Wyoming's deep Hilliard shale in evaluation

July 11, 2006
Gasco Energy Inc., Englewood, Colo., farmed out an interest in its Daniel Anticline Prospect in the northern Green River basin to private Dallas independent Hunt Petroleum Corp.

By OGJ editors
HOUSTON, July 11 -- Gasco Energy Inc., Englewood, Colo., farmed out an interest in its Daniel Anticline Prospect in the northern Green River basin to private Dallas independent Hunt Petroleum Corp.

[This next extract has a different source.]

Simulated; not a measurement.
{"formula": "RbMnTiCl6", "space_group": "C2/c", "property": "refractive index and optical absorption", "method": {"name": "r²SCAN+U+rVV10 by independent particles, moved to HSE06's gap, without excitons, local fields, phonons or spin–orbit coupling", "program": "dft", "known_error": "We have no test on magnets, and in our tests on 54 other crystals with direct gaps over 1.2 eV, it missed the refractive index measured below the gap by 3% on average."}, "notes": ["In a magnet one shift for all transitions is crude, and those within an ion's own shell, which colour many such crystals, are missing.", "The onsets share the error of HSE06's gap. In our tests on 44 magnetic insulators of 3d metals, HSE06 missed the measured gap, mostly an edge of absorption, by 0.7 eV on average, and was usually too wide.", "Coordinates of k are in the reciprocal axes of the conventional cell.", "The remaining notes are on the crystal's structure and ground state.", "The crystal's structure is within 0.1 Å of space group P-31c.", "In our tests on five chlorides and bromides, the gap in r²SCAN with a U was up to 1.5 eV too narrow.", "r²SCAN+U+rVV10 can choose the wrong magnetic order, or give one to a crystal that really has none.", "With a U, an order of the d orbitals can distort a crystal far more than it really does."], "caution": "Some of these results are doubtful; see the notes after them.", "structure": {"cell": {"a": 6.483, "b": 11.2, "c": 14.295, "beta": 90.27}, "sites": [["Rb", "4a", 0, 0, 0], ["Mn", "4e", 0, 0.3297, 0.25], ["Ti", "4e", 0, 0.6663, 0.25], ["Cl", "8f", 0.1299, 0.4957, 0.8477], ["Cl", "8f", 0.1763, 0.1884, 0.8481], ["Cl", "8f", 0.195, 0.1838, 0.3506]], "relaxed_in": "r²SCAN+U+rVV10 (U = 1.7 eV on Mn and 1.4 eV on Ti)", "starting_structure": "a calculated one from the Alexandria database"}, "values": {"refractive_index_at_long_wavelengths": 1.71, "electronic_permittivity": 2.93, "refractive_index_at_589_nm": 1.75, "refractive_index_at_589_nm_by_polarisation": {"at 24° from c": 1.73, "at 25° from a": 1.75, "along b": 1.76}, "birefringence_at_long_wavelengths": 0.024, "birefringence_at_589_nm": 0.032, "abbe_number": null, "onset_of_direct_absorption_at_1_per_μm_eV": 2.99, "onset_above_band_gap_eV": 0.26, "onset_of_direct_absorption_at_10_per_μm_eV": 4.83, "direct_absorption_at_589_nm_per_μm": 0, "efficiency_of_an_ideal_solar_cell_0.5_μm_thick_by_direct_absorption_percent": 2.4}, "ground_state": {"method": "r²SCAN+U+rVV10", "program": "dft", "energy_above_hull_meV_per_atom": 22, "magnetic_order": "ferromagnetic", "kind_of_order_is_decided_in_this_method": false}, "notes_on_the_results": {"notes": ["Every transition is moved up by 1.01 eV, which makes the least direct gap 2.74 eV, as in HSE06. That is also its band gap.", "The transition across r²SCAN+U+rVV10's least direct gap, at a point near k = (0.49, 0.11, 0.34), is forbidden or nearly so: its Kane energy 2|p|²/m is under 0.01 eV. No transition at that point up to 3.0 eV higher has a mean Kane energy of 1 eV.", "Some polarisation reaches 1 per μm at 2.91 eV, but from 3.05 to 3.64 eV none does, and only at 3.72 eV do they all. The first polarisation lies along b and the last at 11° from c, 90° apart. In between, the strongest absorption falls back to 0.00 per μm, at 3.31 eV.", "Up to 10 eV, the mean ε₂, smoothed by 0.1 eV, has peaks of 0.34 at 3.8 eV, 1.2 at 6.1 eV, 2.8 at 7.0 eV and 2.4 at 8.5 eV.", "The mean index rises by 0.0293 from 656 to 486 nm, for an Abbe number of 25.5, which doesn't count, since the crystal absorbs at or near those wavelengths.", "Sunlight (AM1.5G) offers 3.7 mA/cm² above the band gap of 2.74 eV, of which a film 500 nm thick on a mirror, with no reflection at its front, absorbs 1.1. With only the radiative loss of a perfect absorber with that gap, a film's efficiency would be 2.4%.", "A weaker band lies below the main absorption, and the onset at 1 per μm may be either's.", "The remaining notes are on the crystal's structure and ground state.", "The crystal's relaxation began in space group P-31c with 18 atoms in the primitive cell, and didn't keep that symmetry.", "The magnetic order is undecided, since the lowest states are too close to rank with confidence."]}, "run_times": {"this_property": ["HSE06 single point with band energies (18 atoms, 24 k-points, bands at 4 k-points, spin-polarised): 89 s on 32 vCPUs (Intel Xeon).", "r²SCAN+U+rVV10 single point with independent-particle optics (18 atoms, 96 k-points, 48-point k-mesh for the optics, 196 bands, k·p interpolation between the k-points, spin-polarised): 88 s on 16 vCPUs (Intel Xeon).", "r²SCAN+U+rVV10 single point with independent-particle optics (18 atoms, 96 k-points, 1 k-point for the optics, 54 empty bands, spin-polarised): 1.9 min on 16 vCPUs (Intel Xeon).", "Together these used 1.7 vCPU-hours."]}}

Gasco as operator obtained a drilling permit for a 16,500-ft exploratory test, the Cottonwood Ranch 24-21, in Sublette County to test overpressured tight gas sands in the Cretaceous Lance, Mesaverde, Ericson, Rock Springs, and Hilliard shale formations. Completed well cost is estimated at $8 million.

Gasco is seeking a rig and is guardedly optimistic it will spud the well in 2006. Hunt Petroleum will earn as much as a 50% interest in the prospect.

The 3D-defined Cottonwood Ranch 24-21 will be a 1-mile offset to the Grindstone Butte 41-16, drilled by Burlington Resources Inc. in late 2001. It tested 3.2 MMcfd of gas from Erickson at 11,500 ft. It is also near a well that produced gas from the Lower Lance.

Gasco controls 39,000 net acres in the area.

The drill site also is 12 miles west of the north end of giant Pinedale Anticline field, where the Questar Corp. 15-29 Stewart Point well went to TD 19,520 ft in 2005 and had gas shows in the Rock Springs and Hilliard formations (OGJ Online, Sept. 9, 2005).

After applying a three-stage frac to 900 ft of Hilliard at 18,500-19,400 ft, Questar gauged sweet, dry gas at the calculated rate of 10.7 MMcfd in 32 hr and encountered severe wellbore plugging by chunks of shale, proppant, and frac plugs and shut-in pressures as high as 13,500 psi.

This appears to have been industry's first attempt to frac and produce from shale at these depths and pressures, Questar said.

After a winter break, the company was reentering the well earlier this year to retest the Hilliard and later evaluate Rock Springs intervals at 16,000-18,000 ft.